Today was my second 10k “race”. As in “race to my own death by either vehicular manslaughter or a heart attack.”
I admit, I’m a big fat wuss – typically I walk/run on the treadmill in the comfort of our basement. No bugs, no intense heat, no freezing cold, and the ability to take potty breaks as needed. And my hair doesn't get messed up. Ideal training conditions for me, but not for running road races and it was definitely evident today.
The last one I did back in April had 25,000 participants, and I guess due to the amount of runners/walkers the police blocked off streets to all traffic. This was lovely because as I discovered, it was very difficult to maneuver around a kajillion people in the first 2 miles of the course as it was so I can’t even imagine how hard it would’ve been if we’d been limited to one lane of traffic.
Today’s race was different – limited to 1,500 entrants, most of them hard-core runners that belong to the city running club. So the police, in all of their wisdom, closed off one lane on some streets and NO LANES on other streets. At one point, I was literally running on the white line (because there was no shoulder of the road and huge 10-foot tall hedges) and praying for my life as cars went whizzing past me, including quite a few octogenarians driving to church with their battle-scarred cars with suspicious looking dents and stains on them. One jackass trying to turn out of a side street literally came within inches of hitting me, right in front of a police officer who smiled at me and said, “Don’t worry, honey, I won’t let anyone hit you.” Yeah, obviously she was doing a stellar job. I finished that section of the course in record time, needless to say. I don’t think I have ever been that scared in my life.
Long story short, I shaved 9 minutes off of my last race and honestly didn’t even prepare for this at all. As of Thursday, I wasn’t even sure that I was going to do it at all – I had almost talked myself out of it but one of the girls I work with who is a former fitness trainer told me that I should go ahead and at least try to walk the course. I jogged about 1/3 and walked the other 2/3, splitting it up fairly evenly. I ran the last ½ mile, with all of the cheering fans there it was like a huge endorphin boost and helped me get through the exhaustion and to the finish line in a personal best time for myself.
I am obnoxiously proud of myself for sticking to actually doing it, but also relieved that it is over. I told Joey that it was honestly one of the scariest things I’ve ever done in my life in terms of it not being the controlled race environment I’d experienced in my first race. But this also might be a good thing in that I will do a better job researching the course before I sign up for future races. There is an 8K coming up in September that I desperately want to do and I know that one will be well-organized and no traffic issues either. Sign me up now!
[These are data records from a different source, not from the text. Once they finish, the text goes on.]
# Properties predicted by machine learning for real and hypothetical materials (not first-principles results)

NiCdF4 in Cmmm, no. 65
functional: ML-hybrid DFT (HSE06)
ion-clamped dielectric constant: 2.4

In3Sb2Te in Immm, no. 71, (101) face
functional: ML-r2SCAN+rVV10
E_vac − E_F: 4.5 eV

Fm-3m ZrO2(111) on Fm-3m PbS(111), fit 2
functional: ML-r2SCAN+rVV10 with HSE06 band edges
valence-band edge of ZrO2 above that of PbS: -4.0 eV

a-Ge22B45Se33
functional: ML-r2SCAN+rVV10
remark: a learned potential made the glass
formation energy: 0.0 eV/atom

Sc in P63/mmc, no. 194, indium dissolved at low concentration
functional: ML-DFT (r2SCAN)
solution enthalpy referenced to the pure solute element: -1.3 eV

AlN (000-1) covered by Pd
functional: ML-r2SCAN with HSE06 band edges
remark: this method failed a lab check
n-type Schottky barrier height: 3.7 eV

bilayer WSe2
functional: ML-r2SCAN+rVV10
remark: this method failed a lab check
work of separation: 0.35 J m-2

Sn2HgGeP4 in Pmn21, no. 31, (110) face
functional: ML-DFT (r2SCAN)
valence band maximum below the vacuum level: 5.1 eV

NbRu (101)/BeSiN2 (100) interface
functional: ML-r2SCAN+rVV10 with HSE06 band edges
remark: this method failed a lab check
n-type Schottky barrier height: 3.4 eV

Pnma IrGe(001) on Fm-3m Ag(100), fit 4
functional: ML-r2SCAN+rVV10
remark: this method failed a lab check
work of separation: 2.1 J m-2

Pd8Ga9Tl4Hf3Ca2 in P4/mmm, no. 123
functional: ML-DFT (r2SCAN)
elastic shear modulus: 26 GPa

W2GdTlO8 in C2/c, no. 15
functional: ML-DFT (r2SCAN)
average LTC at 300 K excluding isotope scattering, from r2SCAN Boltzmann transport calculations: 2.0 W/m·K

Sn2NpNiO8 in Cmmm, no. 65, vanadium-for-tin substitution, in the growth that favours it most
functional: ML-r2SCAN with HSE06 band edges
remark: further charges may be stable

I am sore to the point that I have been useless all afternoon even with an overdose of Motrin. The sweetest part was finding my boys after the race, when Monkey Man asked me if I won the race. "Yes, sweetie, I did - because I finished. And didn't get run over by a car."
Oh, and did I mention the horribly cute outfit I bought myself for the race? Lilac top, black shorts, black hat, and of course my good old faithful Adidas shoes. I might not have been the fastest person, but damn did I look good. Isn’t that what matters?